People like Sholom Aleichem
Sholom Aleichem
Solomon Naumovich Rabinovich, better known under his pen name Sholem Aleichem (Yiddish and Hebrew: שלום עליכם, also spelled שאָלעמ־אלייכעמ in Soviet Yiddish, [ˈʃɔləm aˈlɛjxəm]; Russian and Ukrainian: Шо́лом-Але́йхем) (March 2 [O.S. February 18] 1859 – May 13, 1916), was a leading Yiddish author and playwright. The 1964 musical Fiddler on the Roof, based on his stories about Tevye the Dairyman, was the first commercially successful English-language stage production about Jewish life in Eastern Europe. The Hebrew phrase שלום עליכם (shalom aleichem) literally means "[May] peace [be] upon you!", and is a greeting in traditional Hebrew and Yiddish.

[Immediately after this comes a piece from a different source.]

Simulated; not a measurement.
{"formula": "CaAgSb", "space_group": "Pnma", "property": "point defect", "of": {"defect": "Fe on Ca's site"}, "method": {"name": "DD-RSH-CAM supercell at one k-point, with the atoms held where r²SCAN left them after a search in PBEsol, and corrected for its size", "program": "VASP 6.6.1, with our DFT code for the band gap and the permittivities, and pydefect 0.10.1 for the correction", "known_error": "Only four levels of V to Ni in semiconductors were checked, which were 0.5 eV from measured ones on average and up to 1.2."}, "notes": ["Charges from +2 to −2 were calculated, in a supercell of 48 atoms whose images lie 11.5 Å apart. There, at one mean-value k-point, away from Γ, VASP relaxed 25 defect structures with PBEsol, and then, with r²SCAN, the best at each charge that the defect held. A relaxation stops, often at its first step in the second functional, once it is predicted to gain under 4 meV more in the first or 8 meV in the second, and that gain is counted. One that runs out of steps may have up to 50 meV left. The size correction (after Kumagai and Oba) uses a static permittivity of 19 to 21 by axis.", "Where Fe has a partly filled d or f shell, its levels are less sure, since its structures and spins are r²SCAN's, and a hybrid too can misplace such a shell.", "An electron that might trap itself beside it wasn't sought. Places off the site weren't searched at a charge of 0, and so small an ion may lie lower at one. Only the nearest neighbours are listed, so longer bonds may be left out.", "The remaining notes are on the crystal's structure and ground state.", "A real form can lie above another if it is made at high pressure or temperature. DFT can also misrank two forms, as r²SCAN puts rutile above anatase, and hcp Co above bcc."], "caution": "The crystal's structure or ground state is in some doubt; see the notes after the results.", "structure": {"cell": {"a": 7.713, "b": 4.586, "c": 8.47}, "sites": [["Ca", "4c", 0.0223, 0.25, 0.1932], ["Ag", "4c", 0.1382, 0.25, 0.5634], ["Sb", "4c", 0.2566, 0.25, 0.8847]], "relaxed_in": "r²SCAN", "starting_structure": "a measured one from the Crystallography Open Database"}, "values": {"host_band_gap_eV": 0.42, "stable_charges": [0], "transition_levels": []}, "ground_state": {"method": "r²SCAN", "program": "our DFT code", "energy_above_hull_meV_per_atom": 7, "magnetic_order": "none"}, "notes_on_the_results": {"notes": ["VASP then ran DD-RSH-CAM on three of the defect's structures and on the perfect cell, with the atoms held. Those are the states that were stable in r²SCAN or might become so, and the hybrid hasn't tested any other charge. The valence-band top is the perfect cell's highest level, moved by r²SCAN's step from its k-point to the true top, and the gap of 0.4 eV is DD-RSH-CAM's by our DFT code. These values leave out spin–orbit coupling, which narrows the ground state's gap by 0.07 eV. DD-RSH-CAM's share of exact exchange falls from 100% at short range to 7% at long range, which is the inverse of the crystal's electronic permittivity, and is half way between at 0.4 Å.", "The defect is neutral at every Fermi level, with no level found in the gap. No positive state was found to be stable in the gap. No negative state was found to be stable in the gap.", "Counting from the valence-band top, the study from r²SCAN's energies, in HSE06's gap of 0.4 eV, has (0/−1) at 0.04 eV. That puts (0/−1) 0.38 eV below HSE06's conduction-band bottom.", "At a charge of 0, with four unpaired electrons and 98% of the atoms' spin on one Fe, it has 3 Sb at 2.69 to 2.76 Å and 2 Ag at 2.88 to 3.03 Å, where Ca had 5 Sb at 3.18 to 3.29 Å and 6 Ag at 3.26 to 3.67 Å, and lies 1.2 Å off the site.", "In DD-RSH-CAM some of the charge is in a band at a charge of −2, so that state is left out.", "The remaining notes are on the crystal's structure and ground state.", "The crystal lies 7 meV per atom above another structure of this formula, one built by analogy with a form of CaAgAs, in space group P-62m.", "In r²SCAN, a gap as narrow as this crystal's is often half the real one, or less."]}, "run_times": {"this_property": ["Our DFT code, r²SCAN DFPT permittivity and Born charges with their ground state (12 atoms, 144 k-points, further k-points of its own for the field's response): 3.4 min on 16 vCPUs (AMD EPYC).", "Our DFT code, RPA@r²SCAN dielectric matrix at one q-point with its ground state (12 atoms, 2 k-points, 1,250 empty bands, 150 eV screening cutoff): 38 s on 16 vCPUs (AMD EPYC).", "Our DFT code, DD-RSH-CAM single point (12 atoms, 54 k-points): 98 s on 16 vCPUs (AMD EPYC).", "Our DFT code, DD-RSH-CAM's screened stand-in single point with band energies, 4 runs (12 atoms, 54 k-points): from 2.4 min (bands at 4 k-points) to 4.2 min (bands at 8 k-points) on 16 vCPUs (AMD EPYC), summing to 13 min.", "Our DFT code, r²SCAN single point (12 atoms, 45 k-points): 9 s on 4 vCPUs (AMD EPYC).", "Our DFT code, HSE06 single point with band energies, 4 runs (12 atoms, 54 k-points): from 2.4 min (bands at 4 k-points) to 4.7 min (bands at 13 k-points) on 16 vCPUs (AMD EPYC), summing to 13 min.", "Our DFT code, r²SCAN single point with band energies (12 atoms, 72 k-points, bands at 4 k-points): 13 s on 4 vCPUs (AMD EPYC).", "Our DFT code, r²SCAN DFPT Γ-point phonons, permittivity and Born charges with their ground state (12 atoms, 144 k-points, further k-points of its own for the field's response): 4.0 min on 16 vCPUs (AMD EPYC).", "pydefect, finite-size charge corrections, 28 runs: 2 to 3 s each on 4 vCPUs, summing to 60 s.", "Its runs, timed or not, include those on the perfect crystal, and the semilocal search for the defect's structures."]}}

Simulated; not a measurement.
{"formula": "La2W2O9", "space_group": "P-1", "property": "Seebeck coefficient against doping and temperature", "of": {"carriers": "electrons"}, "method": {"name": "Boltzmann equation at a constant relaxation time, on r²SCAN's bands with spin–orbit coupling", "program": "The DFT code and BoltzTraP2 26.3.1"}, "notes": ["BoltzTraP2 interpolated the bands from 109 k-points that symmetry leaves distinct, and misses further points near the edges by about 1 meV.", "Each mass is that of one parabolic band with as many electrons and the same conductivity or Seebeck coefficient.", "The values without an axis are for grains of all orientations side by side. In so low a symmetry the axes are the conductivity's principal ones, which are found anew at each doping and temperature.", "While one sign of carrier conducts, the coefficient depends on how the relaxation time changes with energy, and not on its length. The second set of values has scattering in proportion to the density of states, which in doped crystals missed measurements by more, nearly always falling short, and sometimes had the wrong sign.", "The highest power factor is sought among the dopings of 10¹⁷ to 10²¹ per cm³ that give the coefficient the carriers' own sign, and leave the Fermi level within 0.5 eV of the gap.", "Doping only moves the Fermi level in the static crystal's bands, which is crude at 10²¹ per cm³. Phonon drag and polarons are left out, and whether the crystal can be so doped or so heated isn't calculated.", "The remaining notes are on the crystal's structure and ground state.", "In a wide-gap oxide of Ti, V, Nb, Ta, Mo or W, the gap in r²SCAN is typically 0 to 15% below the measured edge of absorption, by our tests."], "caution": "Some of these results are doubtful; see the notes after them.", "values": {"net_doping_per_cm3": [1e+18, 1e+19, 1e+20, 1e+21], "seebeck_coefficient_microvolt_per_K": {"300 K": [-678, -480, -284, -96], "600 K": [-724, -526, -327, -121], "900 K": [-743, -544, -345, -139]}, "seebeck_coefficient_with_scattering_by_density_of_states_microvolt_per_K": {"300 K": [-618, -420, -226, -53], "600 K": [-691, -493, -295, -96], "900 K": [-722, -524, -325, -122]}, "seebeck_coefficient_by_axis_microvolt_per_K": {"best conducting": {"300 K": [-670, -472, -275, -88], "600 K": [-718, -519, -320, -114], "900 K": [-737, -538, -339, -132]}, "second": {"300 K": [-691, -493, -296, -108], "600 K": [-734, -536, -336, -130], "900 K": [-752, -553, -354, -148]}, "third": {"300 K": [-686, -487, -290, -97], "600 K": [-725, -526, -327, -120], "900 K": [-744, -545, -346, -140]}}, "conductivity_over_relaxation_time_1e18_per_ohm_m_s": {"300 K": [0.0051, 0.051, 0.5, 3.7], "600 K": [0.003, 0.03, 0.29, 2.3], "900 K": [0.002, 0.02, 0.2, 1.6]}, "conductivity_over_relaxation_time_by_axis_1e18_per_ohm_m_s": {"best conducting": {"300 K": [0.0088, 0.087, 0.84, 6.0], "600 K": [0.0048, 0.048, 0.46, 3.6], "900 K": [0.0032, 0.031, 0.31, 2.5]}, "second": {"300 K": [0.0047, 0.047, 0.46, 3.8], "600 K": [0.003, 0.03, 0.29, 2.4], "900 K": [0.0021, 0.021, 0.21, 1.8]}, "third": {"300 K": [0.0019, 0.019, 0.19, 1.4], "600 K": [0.0011, 0.011, 0.11, 0.88], "900 K": [0.00077, 0.0077, 0.075, 0.62]}}, "fermi_level_above_the_conduction_band_bottom_eV": {"300 K": [-0.15, -0.09, -0.03, 0.05], "600 K": [-0.35, -0.24, -0.12, 0.02], "900 K": [-0.57, -0.4, -0.21, -0.02]}, "conductivity_mass_in_electron_masses": {"300 K": [5.5, 5.5, 5.7, 7.5], "600 K": [9.5, 9.5, 9.7, 12], "900 K": [14, 14, 14, 17]}, "seebeck_mass_in_electron_masses": {"300 K": [4.2, 4.2, 4.1, 3.4], "600 K": [3.0, 3.0, 2.9, 2.3], "900 K": [2.3, 2.3, 2.3, 1.8]}, "highest_power_factor_over_relaxation_time_1e10_W_per_m_K2_s": {"300 K": 5.2, "600 K": 4.5, "900 K": 3.8}, "doping_at_that_power_factor_per_cm3": {"300 K": 3e+20, "600 K": 4e+20, "900 K": 5e+20}, "seebeck_coefficient_at_that_power_factor_microvolt_per_K": {"300 K": -182, "600 K": -199, "900 K": -203}, "gap_of_these_bands_eV": 3.45}, "structure": {"cell": {"a": 7.048, "b": 7.292, "c": 7.304, "alpha": 70.42, "beta": 83.41, "gamma": 84.98}, "sites": [["La", "2i", 0.124, 0.4123, 0.2708], ["La", "2i", 0.3427, 0.8486, 0.742], ["W", "2i", 0.2219, 0.9385, 0.2711], ["W", "2i", 0.3435, 0.3543, 0.7971], ["O", "2i", 0.0091, 0.0955, 0.2288], ["O", "2i", 0.1581, 0.7459, 0.4909], ["O", "2i", 0.1545, 0.354, 0.65], ["O", "2i", 0.1818, 0.5282, 0.9038], ["O", "2i", 0.2275, 0.8181, 0.0887], ["O", "2i", 0.3127, 0.0899, 0.4166], ["O", "2i", 0.3564, 0.1973, 0.0544], ["O", "2i", 0.4786, 0.4649, 0.292], ["O", "2i", 0.4873, 0.1542, 0.7233]], "relaxed_in": "r²SCAN", "starting_structure": "a measured one from the Crystallography Open Database"}, "ground_state": {"method": "r²SCAN", "program": "dft", "energy_above_hull_meV_per_atom": 0, "magnetic_order": "none"}, "notes_on_the_results": {"notes": ["The electrons are so heavy that they may hop rather than move in bands, which the calculation assumes.", "The bands have a gap of 3.45 eV, against a gap of 3.47 eV without spin–orbit coupling. r²SCAN puts empty f bands too low and filled ones too high, so these results would be unreliable if the narrow f bands of La lay near a band edge, which this calculation doesn't tell.", "Within 0.3 eV of their bottom, the conduction bands have minima at the zone-boundary point k = (0, 0.5, 0) (one valley). Here k is in the reciprocal axes of the conventional cell. Valleys with a barrier of under 15 meV between them count as one."], "on_the_method": {"known_error": "In our only tests with gaps over 1 eV in r²SCAN, on three oxides and TiCoSb, whose gaps reach 2.2 eV, it fell short of all 14 measured coefficients, typically by a third."}}, "run_times": {"this_property": ["r²SCAN+SOC single point with band energies, 2 runs (26 atoms, 36 k-points): 60 s (bands at 61 k-points) and 66 s (bands at 76 k-points) on 16 vCPUs (AMD EPYC).", "BoltzTraP2, band interpolation and Boltzmann transport (26 atoms, 23 bands, 109 irreducible k-points): 6 s on 4 vCPUs (AMD EPYC).", "BoltzTraP2, band interpolation and search for valleys (26 atoms, 23 bands, 109 irreducible k-points): 2 s on 4 vCPUs (AMD EPYC).", "Together these used 34 vCPU-minutes."]}}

Solomon Naumovich (Sholom Nohumovich) Rabinovich (Russian: Соломо́н Нау́мович (Шо́лом Но́хумович) Рабино́вич) was born in 1859 in Pereiaslav and grew up in the nearby shtetl (small town with a large Jewish population) of Voronkiv, in the Poltava Governorate of the Russian Empire (now in the Kyiv Oblast of central Ukraine). His father, Menachem-Nukhem Rabinovich, was a rich merchant at that time. However, a failed business affair plunged the family into poverty and Solomon Rabinovich grew up in reduced circumstances. When he was 13 years old, the family moved back to Pereyaslav, where his mother, Chaye-Esther, died in a cholera epidemic.